The most common route is about 9-10 km one way (5.6 – 6.2 mi) and will get you to a viewing area to see the erupting crater. Most of the trail is on uneven, rocky, and often slippery terrain, and you will need to travel up and down steep hills. Therefore, the hike is unsuitable for young children and people in poor health. Gas pollution can also present difficulties for children and people with lung problems.
There is a shorter route where you can see the lava from the Litli-Hrútur eruption and the lava from the 2021 and 2022 eruptions. The trail is 4 km one-way (2.4 mi). However, you won’t be able to see the crater itself.
The ICE-SAR and the Icelandic authorities are looking into new routes. We will keep you updated once those are ready.
During the hike, please stay on the designated path, which ICE-SARS workers have marked with delineator posts. However, there is no other infrastructure on the route, no artificial light and no bathrooms. Make arrangements for bathroom breaks by either bringing a travel toilet or mentally preparing yourself for going behind a large rock.
If you’ve decided to go without a guide to the volcano, note that there are two designated parking areas near the site. Both have plenty of space, so do not park your car roadside, as that can result in a hefty fine for you. Also, remember that off-road driving is illegal —at the volcano and throughout Iceland— and will also result in fines.
Parking for the volcano is not free. There is a fee of 1,000 ISK (appr. 8 USD), but the payment is valid for 24 hours. The cost is so landowners can create more infrastructure on the hiking route to make it better and more accessible. You can pay electronically through Parka.is. The parking lots are monitored with cameras, and an additional fee is added if parking is unpaid.
What to Wear to Visit the Volcano
When preparing for a long hike to the volcano, remember that the weather in Iceland is famously fickle. It can change quickly, from sunny to snowy. So you should expect all seasons, even in the summer.
Wearing layers is key, as you can always remove a layer if you get too hot. However, try to avoid cotton clothes. The material absorbs and retains sweat, leading to rapid body heat loss when hit with cold winds.
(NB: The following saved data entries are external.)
DFT-r2SCAN predicts that ordered TlBr0.5Cl0.5 (space group R-3m) has a high-frequency dielectric constant ε_∞ (r2SCAN) of 4.30.
r²SCAN+U+rVV10 predicts that FeF4 (space group Fdd2) has a heat of formation of -2.1 eV/atom.
r²SCAN+rVV10 predicts that KNiBr3 (space group Pnma) has a density of 4.36 g/cm^3, a signed distance to the hull of all other phases (positive above) of 9 meV per atom and a cohesion energy of 3.26 eV/atom.
r²SCAN+rVV10 gives ZrPdSb (space group Pnma) a density of 9.07 g/cm^3, a signed distance to the hull of all other phases (positive above) of 7 meV per atom, a cohesion energy of 5.23 eV/atom and a DOS(E_F) of 0.40 per eV per atom.
r²SCAN+rVV10 predicts that PdPtI4 (space group P-1) has a theoretical band gap of 0.7 eV.
DFT-r2SCAN gives CuPtO2 (space group I4_122) an atomic volume of 12 Å³/atom.
r²SCAN+rVV10 predicts that TlBiCu2O4 (space group Imm2) has a largest atom-resolved magnetic moment of 0.55 μB, a J_s of 0.00 T and an energy gain of the FM state over the most stable alternative spin configuration of -71 meV per magnetic atom.
r²SCAN+D4 gives SbTe4SI3 (space group P21/m) a magnetic moment per atom of 0.0 μ_B/atom.
r²SCAN+rVV10 gives TaNiAl (space group Cmcm) (spin polarization neglected) a density of 10.75 g/cm^3, a cohesion energy of 6.14 eV/atom and a DOS(E_F) of 0.742 per eV per atom.
DFT-HSE06 gives Ba2SrMoO6 (space group R3) a theoretical band gap of 4.0 eV.
Measurements on Y2O3 (Ia-3) find a band gap of 5.6 eV (approximate value). DFT-r2SCAN gives Gd2S3-type Y2O3 (space group Pnma) a theoretical band gap of 3.3 eV.
Experimentally, La2NiO4 (Cmce) has an optical gap of 4.0 eV (for charge-transfer excitations, at an unstated temperature). PBEsol+DMFT at 600 K, paramagnetic gives La2NiO4 (space group Cmce) (double counting: following, kelvin: 600) a gap in the paramagnetic DMFT spectral function of 1.9 eV, a largest long-lived local moment of the paramagnet along a single axis from dynamical mean-field theory of 1.8 μB and a max. local √⟨m_z²⟩ (DMFT) of 1.89 μB.
DFT-HSE06 predicts that CsNaS (space group P2_13) has a theoretical minimum direct band gap of 3.21 eV.
DFT-HSE06 predicts that chalcopyrite CuAlSe2 (space group I-42d) has a heat of formation of -0.8 eV/atom.
DFT-r2SCAN gives Na2BeSiO4 (space group Pmn21) a density of 2.85 g/cm^3, a signed distance to the hull of all other phases (positive above) of 93 meV per atom and a cohesion energy of 5.33 eV/atom.
DFT-r2SCAN gives YbLu2O4 (space group Cmcm) an atomic volume of 13 Å³/atom.
r²SCAN+rVV10 predicts that BiAs3 (space group R-3m) has an atomic volume of 26 Å³/atom.
DFT-r2SCAN gives Ba2VWO6 (space group Fm-3m) a J_s of 0.00 T.
DFT-PBE predicts that Hg2Ti5O12 (space group C2) has an atomic volume of 57 Å³/atom.
In the lab, Na2O (Fm-3m) shows a volume of 14.25 Å³/atom (diffraction). DFT-r2SCAN gives Na2O (space group Pnma) an atomic volume of 13 Å³/atom.
DFT-r2SCAN predicts that BeGeN2 (space group P4_12_12) has a density of 4.75 g/cm^3, a signed distance to the hull of all other phases (positive above) of 49 meV per atom and a cohesion energy of 5.03 eV/atom.
DFT-r2SCAN gives RbAuCl2 (space group Pa-3) a heat of formation of -1.3 eV/atom.
DFT-HSE06 gives RbSeBr3 (space group P21/m) a theoretical band gap of 2.6 eV.
DFT-r2SCAN predicts that WFeAl4 (space group F222) has a signed distance to the hull of all other phases (positive above) of 101 meV per atom and a DOS(E_F) of 0.27 per eV per atom.
DFT-r2SCAN gives LuCoAl (space group Pnma) a density of 8.68 g/cm^3, a signed distance to the hull of all other phases (positive above) of 13 meV per atom, a cohesion energy of 4.62 eV/atom and a DOS(E_F) of 0.55 per eV per atom.
DFT-HSE06 gives Li3PS4 (space group Pmn21) a theoretical band gap of 3.9 eV.
DFT-r2SCAN gives CrSeCl (space group R3m) an atomic volume of 22 Å³/atom.
DFT-HSE06 predicts that Na5InO4 (space group P-4m2) has a theoretical minimum direct band gap of 3.22 eV.
r²SCAN+rVV10 predicts that KMgInSb2 (space group Cmme) has a density of 4.33 g/cm^3 and a cohesion energy of 2.68 eV/atom.
r²SCAN+rVV10 predicts that CsGaI4 (space group F-43m) has a magnetic moment per atom of 0.0 μ_B/atom.
r²SCAN+rVV10 gives Cr3TeI3Br4 (space group P3m1) a heat of formation of -0.8 eV/atom.
r²SCAN+rVV10 predicts that Na3Mn4AgBi4 (space group I4mm) has a heat of formation of -0.2 eV/atom.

Good hiking boots are also vital, as the route is rocky.
Below is a list of things to wear when visiting the volcano:
- A base layer of t-shirt or thermal underwear, preferably wool or synthetic.
- A mid layer of wool, fleece, down or synthetic jumper and trousers
- A warm and waterproof outer layer
- Warm socks
- Warm hat, scarf and gloves
- Good hiking shoes
You should also bring an extra set of clothes, a water bottle and lunch. Hiking poles are not essential, but always good to have.
If you travel with a guide, they will bring other necessities. However, those on a self-guided tour to the volcano should also take with them:
- Headlight or flashlight and extra batteries
- Fully charged phone
- Trash bags and toilet paper
- Hot water, coffee, tea or chocolate
- Extra food
The volcano on the Reykjanes Peninsula is currently erupting, and you can visit the eruption site if the Icelandic Search and Rescue teams have deemed the roads safe. They evaluate the situation daily and base their decisions on the weather and the amount of poisonous gasses in the air.
We highly recommend a guided tour for those who wish to visit. The guide knows the area well, so not only is it safer, but they’ll also take you to the best vantage points for the best views of the flowing lava. There is also a possibility of taking a helicopter tour for a bird’s eye view of the glowing magma.
The hike to the volcano is long and takes at least 6-8 hours. It is on a rocky, uneven trail which leads up and down hills. It is not suitable for people in poor health or children under 12. Those planning on a visit must wear proper clothes and good hiking shoes.
Keep your safety at the forefront of your mind when visiting. Never go on the trail when it is closed, take note of your surroundings, and listen to the onsite Icelandic Search and Rescue Team.